Although I haven't started the Youth at Work program yet, I did get to finally visit my site last week!  I and Fredlyn, the Peace Corps staff person who coordinates Peace Corps Response here in Vanuatu, visited Walaha for three days.  We met my future host family, who seem wonderful, and saw my house - which lacks walls, roof, and floor, but otherwise is great!  As some of my ever-positive Facebook friends who have served in Peace Corps before commented, the house has great ventilation, excellent natural light, is very energy efficient, and does not have bats living in the ceiling.  So the proverbial glass is solidly half full, if not overflowing.  I also got to meet with some members of the committee in village who will be helping me with the Youth at Work project, and I think we'll work very well together.

My house - so much potential.

Meeting the family!  

Here are a few scenery shots of Ambae.  Every island in Vanuatu is so different- Ambae is not at all beach-y like Pele, and instead has a rugged coast made of black volcanic stone.  In fact, the coast is so rocky that it wasn't possible for a road to be built that goes all the way around the island - if I want to visit Peace Corps volunteers on the eastern part of the island it will need to be by boat!  Ambae is also significantly hotter than Port Vila, being closer to the equator.  It's beautiful, though, and I felt at home.  

The view of the ocean from the guest house where we were staying


The Ambae coast - this is where I'll be swimming every day :)

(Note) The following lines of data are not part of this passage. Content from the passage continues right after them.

# Predictions of a model fitted to DFT for known or invented materials (not simulated directly)

| Compound | Method | Remark | Ec − EF at the interface [eV] |
|---|---|---|---|
| YRh/4H-SiC (000-1) | ML-r2SCAN with HSE06 band edges | this method failed a lab check | 1.9 |
| HfSn/boron arsenide (001) | ML-r2SCAN with HSE06 band edges | this method failed a lab check | 1.1 |
| ScNi2/c-BN (001) | ML-r2SCAN with HSE06 band edges | this method failed a lab check | 3.6 |
| Nb2AlC on InGaP2(001) | ML-r2SCAN with HSE06 band edges | this method failed a lab check | 0.6 |
| ZrPt3/zinc selenide (110) | ML-r2SCAN with HSE06 band edges | this method failed a lab check | 0.9 |
| MgCu2/boron arsenide (001) | ML-r2SCAN with HSE06 band edges | this method failed a lab check | 1.2 |
| Ta5As4/silicon (110) | ML-r2SCAN with HSE06 band edges | this method failed a lab check | 0.5 |
| Hf2Ni/cadmium selenide (0001) | ML-r2SCAN with HSE06 band edges | this method failed a lab check | -0.5 |
| Au3Zn/AlGaN2 (0001) | ML-r2SCAN with HSE06 band edges | this method failed a lab check | 1.7 |
| Ti3Pd5 on AlN(000-1) | ML-r2SCAN with HSE06 band edges | this method failed a lab check | 2.5 |
| dirhodium phosphide/zinc oxide (0001) | ML-r2SCAN with HSE06 band edges | this method failed a lab check | -0.3 |
| Nb3Sn on Si(001) | ML-r2SCAN with HSE06 band edges | this method failed a lab check | 0.3 |
| TiOs/SiGe (100) | ML-r2SCAN with HSE06 band edges | this method failed a lab check | 0.5 |
| vanadium disilicide/AlGaN2 (10-10) | ML-r2SCAN with HSE06 band edges | this method failed a lab check | 1.4 |
| TiNi on β-Ga2O3(010) | ML-r2SCAN with HSE06 band edges | this method failed a lab check | 0.1 |
| Zr3In on Ge(001) | ML-r2SCAN with HSE06 band edges | this method failed a lab check | 0.4 |
| osmium diboride/gallium nitride (0001) | ML-r2SCAN with HSE06 band edges | this method failed a lab check | 1.0 |
| La2Sb/silicon (111) | ML-r2SCAN with HSE06 band edges | this method failed a lab check | 0.3 |
| HfRu on ZnO(10-10) | ML-r2SCAN with HSE06 band edges | this method failed a lab check | -0.2 |
| manganese monoboride/4H-SiC (0001) | ML-r2SCAN with HSE06 band edges | this method failed a lab check | 1.1 |
| Mg2Y/InAlAs2 (110) | ML-r2SCAN with HSE06 band edges | this method failed a lab check | 0.3 |
| Fe3Ge on InGaAs2(001) | ML-r2SCAN with HSE06 band edges | this method failed a lab check | 0.0 |
| scandium dodecaboride/6H-SiC (000-1) | ML-r2SCAN with HSE06 band edges | this method failed a lab check | 1.7 |
| YIr/zinc oxide (10-10) | ML-r2SCAN with HSE06 band edges | this method failed a lab check | -0.2 |
| VRh on 3C-SiC(001) | ML-r2SCAN with HSE06 band edges | this method failed a lab check | 0.6 |
| ScNiGa2/boron arsenide (001) | ML-r2SCAN with HSE06 band edges | this method failed a lab check | 1.1 |
| ZrMo2/AlGaN2 (0001) | ML-r2SCAN with HSE06 band edges | this method failed a lab check | 1.1 |
| VNi2/diamond (111) | ML-r2SCAN with HSE06 band edges | this method failed a lab check | 4.1 |
| yttrium antimonide/zinc selenide (110) | ML-r2SCAN with HSE06 band edges | this method failed a lab check | 0.7 |
| MoPt2Si3/AlGaN2 (0001) | ML-r2SCAN with HSE06 band edges | this method failed a lab check | 1.5 |
| MgPd/aluminum nitride (10-10) | ML-r2SCAN with HSE06 band edges | this method failed a lab check | 2.9 |
| Cr on 6H-SiC(0001) | ML-r2SCAN with HSE06 band edges | this method failed a lab check | 1.1 |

Heading back to Port Vila.  The airstrip is grass - which means planes can't land when it's rained too much.

Ambae from the air

My village - the building with the large pointed roof is a church, and my house is pretty near there.



Comments

  1. Really love your great posts Bets! Thanks for taking the time to share your adventures and pics. There was actually a piece on the local Albuquerque news a couple of days ago about a New Zealander who descended into a volcano on Vanuatu to get a 360 Street View for Google. Doubt there's a 'street' down there but I can't wait to see it! Was fun to see Vanuatu on the news.